Snapped a pic of my Bell to show I wasn't kidding on the price I stated.
IMG_20170517_152633.jpg
 
Every Taco Bell I've been to has boxes full of hot sauce packets out by the soda fountain. What kind of stingy third-world Taco Bell are you going to?

I like the hottest ones though; the red "Fire" packets. The ones in the store are all medium at best, or mild. Gotta ask specifically.

That, or the Jews have monopolized the business out here.
 
I like the hottest ones though; the red "Fire" packets. The ones in the store are all medium at best, or mild. Gotta ask specifically.
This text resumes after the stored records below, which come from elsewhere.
Simulation summary

Ni3SnO5 (No. 8) | r2SCAN+U+rVV10 | magnetic moment 0.00 μ_B/atom
Zr2Fe3Si (P63/mmc) | PBEsol (remark: the magnetic order is undecided) | highest magnetic moment on any atom 1.52 μB | μ_0M_s 0.54 T | magnitude of the spin polarization at the Fermi level 10 % | energy of the lowest non-ferromagnetic order relative to the ferromagnetic state 4 meV per magnetic atom
Fe3Co4 (I4/mmm), (105) surface | r2SCAN | workfunction 4.57 eV
InGeSb (No. 31) | r2SCAN with spin-orbit coupling | energy gap at the r²SCAN level with spin–orbit interaction 0.06 eV
InGaSnO5 (1 0 -1) surface (No. 10) | r2SCAN | γ_surf 0.98 J m-2
Co2Sn13 (No. 2) | r2SCAN | formation enthalpy 0.13 eV/atom
BaCrO3 (No. 127) | HSE06 | calculated band-gap energy 1.99 eV
LiTiVO4 (Cmcm) | r2SCAN | highest magnetic moment on any atom 1.47 μB | μ_0M_s 0.00 T | energy of the lowest non-ferromagnetic order relative to the ferromagnetic state -40 meV per magnetic atom
TiPtCu (No. 107) | r2SCAN | atomic volume 14.4 Å3/atom
LiAgVO4 (No. 74) | r2SCAN | formation enthalpy -1.80 eV/atom
hexagonal Pd2Ge, species: S, start: crystal | PBEsol | energy released in the reaction with solid sulfur 0.36 eV per S atom | first-step mass gain due to S uptake 22.5 %
MgBe6C2N2 (No. 166) | r2SCAN | formation enthalpy -0.70 eV/atom
Fr4SnTe4 (P-421c) | HSE06 | calculated direct gap E_g^dir 2.32 eV
La4NiHfTiN7 (P42mc) | PBEsol | ρ_calc 7.25 g/cm^3 | signed distance to the hull of all other phases (positive above) 49 meV atom⁻¹ | density of states at the Fermi energy 0.21 per eV per atom
Cs12P4O3Se5S8 (No. 1) | r2SCAN | ρ_calc 3.73 g/cm^3 | signed distance to the hull of all other phases (positive above) 26 meV atom⁻¹ | E_coh 3.45 eV/atom
VAu5BeSb3 (No. 25) | r2SCAN+rVV10 | formation enthalpy -0.05 eV/atom
MnAuSi2 (No. 38) | r2SCAN | formation enthalpy 0.04 eV/atom
LiPbNdIrO6 (No. 4) | HSE06 (remark: 4f levels left out) | calculated direct gap E_g^dir 1.40 eV
NiAlAsSe (No. 166) | r2SCAN+rVV10 | ρ_calc 5.33 g/cm^3 | signed distance to the hull of all other phases (positive above) 51 meV atom⁻¹ | E_coh 4.21 eV/atom | density of states at the Fermi energy 0.30 per eV per atom
PZT 75/25 (Pb4Zr3TiO12) (No. 107) | r2SCAN | formation enthalpy -2.65 eV/atom
Sc2AlN3 (Imm2) | r2SCAN | ρ_calc 3.95 g/cm^3 | signed distance to the hull of all other phases (positive above) 45 meV atom⁻¹ | E_coh 6.29 eV/atom
Cu6Co2Al5Se12 (P-4m2) | PBEsol (remark: the magnetic order is undecided) | highest magnetic moment on any atom 0.79 μB | μ_0M_s 0.04 T | magnitude of the spin polarization at the Fermi level 49 % | energy of the lowest non-ferromagnetic order relative to the ferromagnetic state 0.0 meV per magnetic atom
LiFeGa2 (Fm-3m) | r2SCAN | ρ_calc 6.27 g/cm^3 | signed distance to the hull of all other phases (positive above) 119 meV atom⁻¹ | E_coh 3.13 eV/atom | density of states at the Fermi energy 0.38 per eV per atom
CuCF6 (No. 4) | r2SCAN+rVV10 | ρ_calc 3.23 g/cm^3 | signed distance to the hull of all other phases (positive above) 45 meV atom⁻¹ | E_coh 4.07 eV/atom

SrSc2HfO6 (strontium scandium hafnium oxide) (space group Imm2, No. 44) (at a pressure of 16 GPa) was studied in GGA-PBEsol, where its longest distance from Sc to its first shell of neighbours equals 2.146 Å and its change in volume equals -8.647 %. thortveitite (Sc2Si2O7) (space group C2/m) (-1% biaxial strain in the (001) plane) was studied in GGA-PBEsol, where its longest distance from Sc to its first shell of neighbours equals 2.160 Å and its strain normal to the (001) plane equals 1.025 %. Within GGA-PBEsol, Sc5In2N7 (scandium indium nitride) (space group Immm, No. 71) is found to have a longest distance from Sc to its first shell of neighbours of 2.278 Å. Within r²SCAN, LaScO3 (lanthanum scandium oxide) (space group C2/m, No. 12) (-0.5% equibiaxial strain in (100)) is found to have a longest distance from Sc to its first shell of neighbours of 2.212 Å and a strain normal to the (100) plane of 0.463 %. Within GGA-PBE, Y2Sc3N5 (yttrium scandium nitride) (space group C2/m, No. 12) (+1.5% equibiaxial strain in (001)) is found to have a longest distance from Sc to its first shell of neighbours of 2.386 Å and a strain normal to the (001) plane of -0.736 %. LuScSi2O7 (space group C2, No. 5) (+3.6% equibiaxial strain in (100)) was studied in GGA-PBEsol, where its longest distance from Sc to its first shell of neighbours equals 2.162 Å and its strain normal to the (100) plane equals -3.043 %. Within GGA-PBEsol, La3Sc2N5 (lanthanum scandium nitride) (space group C2/m, No. 12) (at a pressure of 6 GPa) is found to have a longest distance from Sc to its first shell of neighbours of 2.564 Å and a change in volume of -4.047 %.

{"formula": "B2NSb", "sg": "R3m", "xc": "PBEsol", "density of states within about 0.2 eV of the Fermi level [states/eV per atom]": 0.149}
{"formula": "V3Mo2", "sg": "I4/mmm", "xc": "r²SCAN", "density of states within about 0.2 eV of the Fermi level [states/eV per atom]": 0.987, "Drude plasma energy (mean over directions) [eV]": 6.896, "Drude plasma energy (in the basal plane) [eV]": 7.292, "Drude plasma energy (along c) [eV]": 6.026, "resistivity times mean free path, ρλ (mean over directions) [10⁻¹⁶ Ω m²]": 5.915, "resistivity times mean free path, ρλ (in the basal plane) [10⁻¹⁶ Ω m²]": 5.266}
{"formula": "Ni2STe", "sg": "P-4m2", "case": "on the lattice of Cu2STe", "xc": "HSE06", "density of states within about 0.2 eV of the Fermi level [states/eV per atom]": 0.936, "mean Fermi velocity [10⁵ m/s]": 4.239}
{"formula": "Y4In2O", "sg": "I4/mmm", "xc": "OFR2", "remark": "doubtful: the average over energy may be far from the value at the Fermi level itself, and can even change the other way", "density of states within about 0.2 eV of the Fermi level [states/eV per atom]": 0.397}
{"formula": "CuPtAgAl", "sg": "F-43m", "xc": "TM", "density of states within about 0.2 eV of the Fermi level [states/eV per atom]": 0.310, "mean Fermi velocity [10⁵ m/s]": 10.83}
{"formula": "InB3As2Sb2", "sg": "P-4m2", "xc": "AM05", "density of states within about 0.2 eV of the Fermi level [states/eV per atom]": 0.041}
{"formula": "Ni6GeAs", "sg": "P4/mmm", "xc": "r²SCAN", "density of states within about 0.2 eV of the Fermi level [states/eV per atom]": 0.608}
{"formula": "Zn7Rh", "sg": "Fm-3m", "xc": "MS2", "remark": "doubtful", "density of states within about 0.2 eV of the Fermi level [states/eV per atom]": 0.314}
{"formula": "CoN", "sg": "F-43m", "case": "at 12 GPa", "xc": "rSCAN", "density of states within about 0.2 eV of the Fermi level [states/eV per atom]": 0.685, "mean Fermi velocity [10⁵ m/s]": 5.163}
{"formula": "La2MnCoSi6", "sg": "Amm2", "xc": "PBEsol", "density of states within about 0.2 eV of the Fermi level [states/eV per atom]": 0.431}
{"formula": "GaAsSiO", "sg": "P4/nmm", "xc": "MS-PBEl", "density of states within about 0.2 eV of the Fermi level [states/eV per atom]": 0.276}
{"formula": "VTaGe4", "sg": "C2/m", "case": "20 GPa", "xc": "TM", "remark": "doubtful: the cell isn't fully relaxed", "density of states within about 0.2 eV of the Fermi level [states/eV per atom]": 0.301}
{"formula": "WMoVCrC2", "sg": "P4mm", "xc": "HSEsol", "density of states within about 0.2 eV of the Fermi level [states/eV per atom]": 0.328, "shear modulus (Hill average) [GPa]": 202.8, "Young's modulus (Hill average) [GPa]": 510.3, "elastic constant C11 [GPa]": 645.4, "elastic constant C12 [GPa]": 229.4, "elastic constant C13 [GPa]": 207.8}
{"formula": "MgZr3", "sg": "I4/mmm", "xc": "PBEsol", "remark": "doubtful: the average over energy may be far from the value at the Fermi level itself, and can even change the other way", "density of states within about 0.2 eV of the Fermi level [states/eV per atom]": 0.773}
{"formula": "YAlSi", "sg": "P-6m2", "xc": "PBEsol", "density of states within about 0.2 eV of the Fermi level [states/eV per atom]": 0.154, "mean Fermi velocity [10⁵ m/s]": 4.597, "Drude plasma energy (mean over directions) [eV]": 2.129, "resistivity times mean free path, ρλ (mean over directions) [10⁻¹⁶ Ω m²]": 61.82, "resistivity times mean free path, ρλ (in the basal plane) [10⁻¹⁶ Ω m²]": 62.83}
{"formula": "Mg3Pd4In2", "sg": "P-3m1", "case": "on the lattice of Mg3Pd4Al2", "xc": "HSE06", "density of states within about 0.2 eV of the Fermi level [states/eV per atom]": 0.275}
{"formula": "anti-CdI2-type Ti2O", "sg": "P-3m1", "case": "-2% uniaxial strain along [1-100]", "xc": "r²SCAN", "density of states within about 0.2 eV of the Fermi level [states/eV per atom]": 0.332, "mean Fermi velocity [10⁵ m/s]": 4.144, "energy relative to the unstrained cell [meV/atom]": 4.582, "uniaxial stress, positive in tension [GPa]": -5.941}
{"formula": "MoSi2", "sg": "P4/mmm", "case": "at the lattice parameters of MoAl2", "xc": "PBEsol", "density of states within about 0.2 eV of the Fermi level [states/eV per atom]": 0.617, "Drude plasma energy (mean over directions) [eV]": 7.275, "Drude plasma energy (in the basal plane) [eV]": 7.439, "Drude plasma energy (along c) [eV]": 6.936, "resistivity times mean free path, ρλ (mean over directions) [10⁻¹⁶ Ω m²]": 7.478, "resistivity times mean free path, ρλ (in the basal plane) [10⁻¹⁶ Ω m²]": 7.252}
{"formula": "V3Fe", "sg": "Pm-3n", "xc": "r²SCAN", "density of states within about 0.2 eV of the Fermi level [states/eV per atom]": 0.760}
{"formula": "HfNi6Sn", "sg": "P-6m2", "xc": "r²SCAN", "density of states within about 0.2 eV of the Fermi level [states/eV per atom]": 0.446}
{"formula": "ordered PtS1.5Te0.5", "sg": "P3m1", "case": "(0001) in-plane biaxial strain of +3%", "xc": "rVV10", "density of states within about 0.2 eV of the Fermi level [states/eV per atom]": 0.305, "energy relative to the unstrained cell [meV/atom]": 17.46, "mean in-plane stress, positive in tension [GPa]": 4.514}
{"formula": "Zr3AlC", "sg": "Pm-3m", "case": "at the lattice parameters of Ti3AlC", "xc": "LDA", "density of states within about 0.2 eV of the Fermi level [states/eV per atom]": 0.315}
{"formula": "In", "sg": "I4/mmm", "case": "under uniaxial strain of +1.6% in the [110] direction", "xc": "optB86b-vdW", "density of states within about 0.2 eV of the Fermi level [states/eV per atom]": 0.434, "mean Fermi velocity [10⁵ m/s]": 15.24, "Drude plasma energy (mean over directions) [eV]": 10.15, "resistivity times mean free path, ρλ (mean over directions) [10⁻¹⁶ Ω m²]": 7.633, "lab value": "unstrained In (I4/mmm): plasma energy = 10.9 eV (unrestricted Drude plus two-Lorentz fit)"}
{"formula": "LaScNi2Al4", "sg": "Amm2", "xc": "HSE06", "density of states within about 0.2 eV of the Fermi level [states/eV per atom]": 0.474}
{"formula": "MoSi2-type Ti2Pd", "case": "(110) in-plane biaxial strain of +0.75%", "xc": "r²SCAN+rVV10", "density of states within about 0.2 eV of the Fermi level [states/eV per atom]": 0.591, "mean Fermi velocity [10⁵ m/s]": 4.414}
{"formula": "CoAl", "sg": "P4/mmm", "xc": "PBEsol", "density of states within about 0.2 eV of the Fermi level [states/eV per atom]": 0.470, "mean Fermi velocity [10⁵ m/s]": 2.933, "Drude plasma energy (mean over directions) [eV]": 4.029, "resistivity times mean free path, ρλ (mean over directions) [10⁻¹⁶ Ω m²]": 17.06, "Drude plasma energy (in the basal plane) [eV]": 4.018, "resistivity times mean free path, ρλ (in the basal plane) [10⁻¹⁶ Ω m²]": 17.22}
{"formula": "D022 NbAl3", "case": "(110) in-plane biaxial strain of -1.6%", "xc": "r²SCAN+D3(BJ)", "density of states within about 0.2 eV of the Fermi level [states/eV per atom]": 0.139, "energy relative to the unstrained cell [meV/atom]": 9.527, "mean in-plane stress, positive in tension [GPa]": -6.335}
{"formula": "HfAuAl", "sg": "P-6m2", "xc": "PBEsol", "density of states within about 0.2 eV of the Fermi level [states/eV per atom]": 0.515, "mean Fermi velocity [10⁵ m/s]": 4.845, "shear modulus (Hill average) [GPa]": 72.33, "Young's modulus (Hill average) [GPa]": 186.2, "elastic constant C11 [GPa]": 266.3, "elastic constant C12 [GPa]": 111.7}
{"formula": "TaPd2P2", "sg": "P-3m1", "case": "at the lattice parameters of ZrPd2P2", "xc": "r²SCAN", "density of states within about 0.2 eV of the Fermi level [states/eV per atom]": 0.495, "Drude plasma energy (mean over directions) [eV]": 4.761, "Drude plasma energy (in the basal plane) [eV]": 4.606, "Drude plasma energy (along c) [eV]": 5.056, "resistivity times mean free path, ρλ (mean over directions) [10⁻¹⁶ Ω m²]": 12.43, "resistivity times mean free path, ρλ (in the basal plane) [10⁻¹⁶ Ω m²]": 13.05}
{"formula": "AlPt", "sg": "P4/mmm", "xc": "r²SCAN-L", "density of states within about 0.2 eV of the Fermi level [states/eV per atom]": 0.331}
{"formula": "Nb4WC2N3", "sg": "P-6m2", "xc": "mBEEF", "density of states within about 0.2 eV of the Fermi level [states/eV per atom]": 0.340}
{"formula": "AgSn2Te3", "sg": "Immm", "case": "under uniaxial strain of +3% in the [010] direction", "xc": "HSE03", "density of states within about 0.2 eV of the Fermi level [states/eV per atom]": 0.373, "energy relative to the unstrained cell [meV/atom]": 6.169, "uniaxial stress, positive in tension [GPa]": 2.214}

We ran rVV10 on a (100) film of Pb2SnS3 (about 8 Å thick ({110} on the underlying cubic axes)) and found that its length of lattice vector a is 4.150 Å, its lattice constant b is 17.56 Å, its mean NN distance is 2.764 Å and its vertical distance between the top and bottom atoms is 6.469 Å.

First-principles data

* Rb4NiO4 (C2/m), (010) slab, 12.7 Å film: DFT (r2SCAN) mean NN distance 2.213 Å, film thickness (nucleus to nucleus) 11.73 Å, shortest interatomic distance 1.775 Å
* CrAl (P4/nmm), (001) surface, 11.6 Å film: DFT (r2SCAN) mean NN distance 2.491 Å, film thickness (nucleus to nucleus) 9.865 Å, shortest interatomic distance 2.446 Å
* Sc6PdSi2 (P-62m), (10-10) slab, 18.9 Å film: DFT (r2SCAN) mean NN distance 2.755 Å, film thickness (nucleus to nucleus) 17.49 Å, shortest interatomic distance 2.652 Å
* Pb2Sn2HgS5 (Cm), (010) slab, 8.3 Å film: hybrid DFT (HSE06) mean NN distance 2.555 Å, film thickness (nucleus to nucleus) 7.286 Å, shortest interatomic distance 2.354 Å
* Cu2GeS3 (Fdd2), (010) surface, 5.6 Å film: DFT (r2SCAN) mean NN distance 2.220 Å, film thickness (nucleus to nucleus) 4.139 Å, shortest interatomic distance 2.178 Å
* MnFePtNi3 (P4mm), (110) slab, 3.7 Å film: DFT (PBEsol) mean NN distance 2.412 Å, film thickness (nucleus to nucleus) 2.043 Å, shortest interatomic distance 2.367 Å
* In2Te (C2/m), (010) slab, 10.9 Å film: DFT (PBEsol) mean NN distance 2.976 Å, film thickness (nucleus to nucleus) 8.899 Å, shortest interatomic distance 2.917 Å
* BaNi2Si, thin film exposing the (100) face, about 10 Å thick, with La for the outermost Ba: DFT (PBEsol) mean NN distance 2.450 Å, thickness d from the bottommost to the topmost atom 8.262 Å, dNN between a substituted site and the rest of the film 2.622 Å
* Sr3Ga2O6 (I4/mmm), (101) slab, 11.3 Å film: hybrid DFT (HSE06) mean NN distance 2.066 Å, film thickness (nucleus to nucleus) 10.96 Å, shortest interatomic distance 1.816 Å
* Y2RhAl4Ge2 (I4/mmm), (100) slab, 8.3 Å film: DFT (r2SCAN) mean NN distance 2.640 Å, film thickness (nucleus to nucleus) 6.628 Å, shortest interatomic distance 2.406 Å
* Au6Ag5Sn, (010) film, about 9 Å thick ({11-20} on the underlying hexagonal axes), with Cu for the outermost Ag: DFT (PBEsol) mean NN distance 2.661 Å, thickness d from the bottommost to the topmost atom 6.837 Å, dNN between a substituted site and the rest of the film 2.555 Å
* LaY2Cu (P4/mmm), (110) slab, 9.9 Å film: DFT (r2SCAN) mean NN distance 2.907 Å, film thickness (nucleus to nucleus) 7.360 Å, shortest interatomic distance 2.812 Å
* Sc2Rh4Pt2B (I4/mmm), (101) slab, 13.8 Å film: DFT (r2SCAN) mean NN distance 2.223 Å, film thickness (nucleus to nucleus) 11.55 Å, shortest interatomic distance 2.035 Å
* AuAg (Pmma), (001) slab, 10.0 Å film: DFT (r2SCAN) mean NN distance 2.848 Å, film thickness (nucleus to nucleus) 8.251 Å, shortest interatomic distance 2.842 Å
* TiNi5 (Cmmm), (010) slab, 15.8 Å film: DFT (r2SCAN) mean NN distance 2.462 Å, film thickness (nucleus to nucleus) 14.03 Å, shortest interatomic distance 2.438 Å
* MgLaPd2Al (P4/nmm), (100) slab, 6.4 Å film: DFT (r2SCAN) mean NN distance 2.657 Å, film thickness (nucleus to nucleus) 4.537 Å, shortest interatomic distance 2.423 Å
* Sc2S2BrI (Pmm2), free-standing 2D crystal, 2 layers: HSE06+D3 mean NN distance 2.628 Å, thickness d from the bottommost to the topmost atom 14.91 Å, mean interlayer distance 8.842 Å
* Zr4NbN4 (I4/m), (100) slab, 7.1 Å film: DFT (r2SCAN) mean NN distance 2.144 Å, film thickness (nucleus to nucleus) 6.413 Å, shortest interatomic distance 2.043 Å
* IrRh4 (R-3m), (10-11) slab, 6.9 Å film: DFT (r2SCAN) mean NN distance 2.595 Å, film thickness (nucleus to nucleus) 6.158 Å, shortest interatomic distance 2.576 Å
* Sr6SiSn2 (P-62m), (10-10) slab, 7.5 Å film: DFT (r2SCAN) mean NN distance 3.240 Å, film thickness (nucleus to nucleus) 6.922 Å, shortest interatomic distance 3.154 Å
* rhombohedral holmium oxyfluoride, (0001) slab, 6.3 Å film: DFT (PBEsol) mean NN distance 2.275 Å, film thickness (nucleus to nucleus) 4.535 Å, shortest interatomic distance 2.254 Å
* Mg2Cd3Te5 (C2), (100) slab, 10.2 Å film: DFT (r2SCAN) mean NN distance 2.709 Å, film thickness (nucleus to nucleus) 9.812 Å, shortest interatomic distance 2.609 Å
* NbSe2I2 (C2/m), sheet, 2 layers: HSE06+D3 mean NN distance 2.613 Å, thickness d from the bottommost to the topmost atom 11.52 Å, mean interlayer distance 7.174 Å
* Zr3Ga3Al, thin film exposing the (100) face, about 10 Å thick (on the ordered crystal's own axes), with Cd for the outermost Al: DFT (PBEsol) mean NN distance 2.648 Å, thickness d from the bottommost to the topmost atom 9.982 Å, dNN between a substituted site and the rest of the film 2.759 Å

That, or the Jews have monopolized the business out here.

It must be the Jews. I can go to my local Taco Bell right now and grab a handful of Fire packets out of a box.
 
I gotta try diablo, that sounds good.
They can do a cross promotion "I am overburdened with flavor!"

Also I tried their triangle nuggies. Very underwhelming. Reminded me of the crap nuggets at BK.
Not as good as that fried chicken taco. And I wasn't through the roof on that.

The chicken star or whatever was okay. Very similar to the McChicken.
 
The Taco Bell where we live gave me food poisoning twice. We thought it was a one-time occurrence but the second time nailed me and one of my family members.

We waited about a decade and things got better before we tried it again. That's when I began to perform a scientific experiment and play that game everybody loves to play, "Eat. That. Taco!"
I learned this game from the comic strip Foxtrot. The premise is very simple. You take a hard shell taco (if you want a soft shell, that's up to you, but we play hard core, no casuals allowed,) and announce how many packets of hot sauce you can put on it and eat. It's simple. One person says, "I can eat that taco with four squirts / packets of hot sauce." Someone else ups the ante until they get to a point where they can't counter the challenge and say, "Eat. That. TACO!" Then you have to eat the taco with that many packets of sauce.

Now I said the above to get to the scientific experiment. I found by research that you can put ten packets of hot sauce on a Taco Bell hard shell taco before the sauce seeps through and begins disintegrating the bottom of the taco.
My record: twelve. The taco was literally barely intact. The sauce pretty much destroyed the bottom of the taco. I probably wouldn't go past nine or ten again. To this date no friend or family has ever been able to beat my record.

So when you're with your friends and family, are near a bathroom for the eventual horrific dinner miscarriage, you can play the game of gastric warriors everywhere, EAT. THAT. TACO!